12. How can an act of repentance do any thing toward proving what is right and what is wrong in any case, when one person repents for doing what another repents for not doing? We have such cases recorded in history.

We have known a Campbellite to leave his dying testimony in favor of water baptism, and a Quaker to leave his dying testimony against it. Does one case prove it to be wrong, and the other right? If not, why do Christians cite such cases? What do they prove?

For a further illustration of this subject, see "The World's Sixteen Crucified Saviors."

DEATH-BED REPENTANCE.

If there is any class of people who need to repent for misspent time, and for leading false and foolish lives, it is the colporteurs who travel over the country distributing pious tracts, containing doleful accounts of death-bed repentance, which, whether right or wrong, prove nothing.

Such cases of repentance as are reported do not appertain to the moral conduct, but to the religious belief, of the sinner.

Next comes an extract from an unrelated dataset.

a collision-limit estimate on CCSD(T)//PBE0-D3(BJ) predicts that the gas-phase reaction CuCp(vtms) → CuCp + SiMe3(vinyl) (vtms: vinyltrimethylsilane) (remark: not checked against measurements) has a log10 of an upper bound on the high-pressure rate constant in s⁻¹ at 200 °C of -4.4, a log10 of an upper bound on the high-pressure rate constant in s⁻¹ at 300 °C of -0.3 and a log10 of an upper bound on the high-pressure rate constant in s⁻¹ at 400 °C of 2.5.

a collision-limit estimate on ωB97M-V//PBE0-D3(BJ) predicts that the gas-phase reaction SnH2(NCMe) → SnH2 + MeCN (NCMe: acetonitrile) (remark: not checked against measurements) has a log10 of an upper bound on the high-pressure rate constant in s⁻¹ at 200 °C of 10.1, a log10 of an upper bound on the high-pressure rate constant in s⁻¹ at 300 °C of 11.2 and a log10 of an upper bound on the high-pressure rate constant in s⁻¹ at 400 °C of 11.9.

a collision-limit estimate on ωB97M-V//PBE0-D3(BJ) gives the gas-phase reaction PMe2(OtBu) → PMe2 + OtBu (remark: not checked against measurements) a log10 of an upper bound on the high-pressure rate constant in s⁻¹ at 200 °C of -20.0, a log10 of an upper bound on the high-pressure rate constant in s⁻¹ at 300 °C of -13.0 and a log10 of an upper bound on the high-pressure rate constant in s⁻¹ at 400 °C of -8.2.

a collision-limit estimate on CCSD(T)//PBE0-D3(BJ) gives the gas-phase reaction PtF → Pt + F (remark: not checked against measurements; spin-orbit coupling is treated only roughly; a ground state's spin is unsure) a log10 of an upper bound on the high-pressure rate constant in s⁻¹ at 200 °C of -16.6, a log10 of an upper bound on the high-pressure rate constant in s⁻¹ at 300 °C of -11.1 and a log10 of an upper bound on the high-pressure rate constant in s⁻¹ at 400 °C of -7.1.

It is the abandonment and condemnation of his past creeds, and not of his past conduct, which makes the tract so valuable. Such a case contains no moral instruction whatever.

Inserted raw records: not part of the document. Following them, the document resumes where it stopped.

Computed values

## HfN/2.4 nm HfO2/0.5 nm SiO2 gate stack whose O layer contains 2 C and 1 N
VASP (PBE) results
VGS(th): 0.145 V
log10(JG): -4.70 A/cm²
effective work function φ_eff: 4.35 eV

If his early education was Mahomedan, his repentance will establish that religion again in his mind; but, if Mormonism was the religion of his childhood, he would again have full faith in that religion. What nonsense!

Who ever knew repentance to divorce or emancipate a man from all or any of the religious errors of his past life, and plant in his soul a better and more rational religion, or lead him to advocate any religion only that in which he had been educated?

Such repentance is worth nothing, and absolutely foolish. Let us assume that the numerous cases of death-bed repentance published in religious tracts are all true; and what would it prove? Why, simply this: that the converts had all been educated to believe in Christianity, and had gone back to that religion. Had Budhism or Mahomedanism been their early religion, they would have returned to that. It is merely old errors and old truths revived and re-established in the mind. But many facts afterwards gathered by honest investigation, appertaining to some of these cases, show that they have either been manufactured or greatly exaggerated. As for example, the case of Thomas Paine is proved to be without foundation. His close was calm and peaceful. Many times has it been declared, in the pulpit and elsewhere, that "Tom Paine repented, and died a miserable death." And yet we have the testimony of those Christian professors who were present with him almost constantly during his last illness, that he never manifested the least compunction of conscience, or the least disposition to condemn any thing he had said or written in opposition to Christianity or the Bible. Take, for example, the testimony of Willet Hicks, a reliable Quaker preacher. On being interrogated by a neighbor of the author of this work as to the truth of the statement that he repented, he replied, "I was with Paine every day during the latter part of his sickness, and can affirm that he did not express any regret for having written 'The Age of Reason,' as has been reported, nor for any thing he had said or written in opposition to the Bible, nor ask forgiveness of God. He died as easy as any one I ever saw die; and I have seen a great many die." And yet this Mr. Hicks was in hopes he would repent. Other similar testimony might be adduced; but this is sufficient. The story of Ethan Allen's daughter calling upon her father during her last illness, and asking him if he would recommend her to die in his religious belief, and his feeling so conscience-smitten by the question, that he exclaimed, "No: die in the belief of your mother!" (who was a Christian) has gone the rounds of the Christian pulpits. And yet we have the statement of his nephew, Col. Hitchcock, that he had no daughter to die during his lifetime.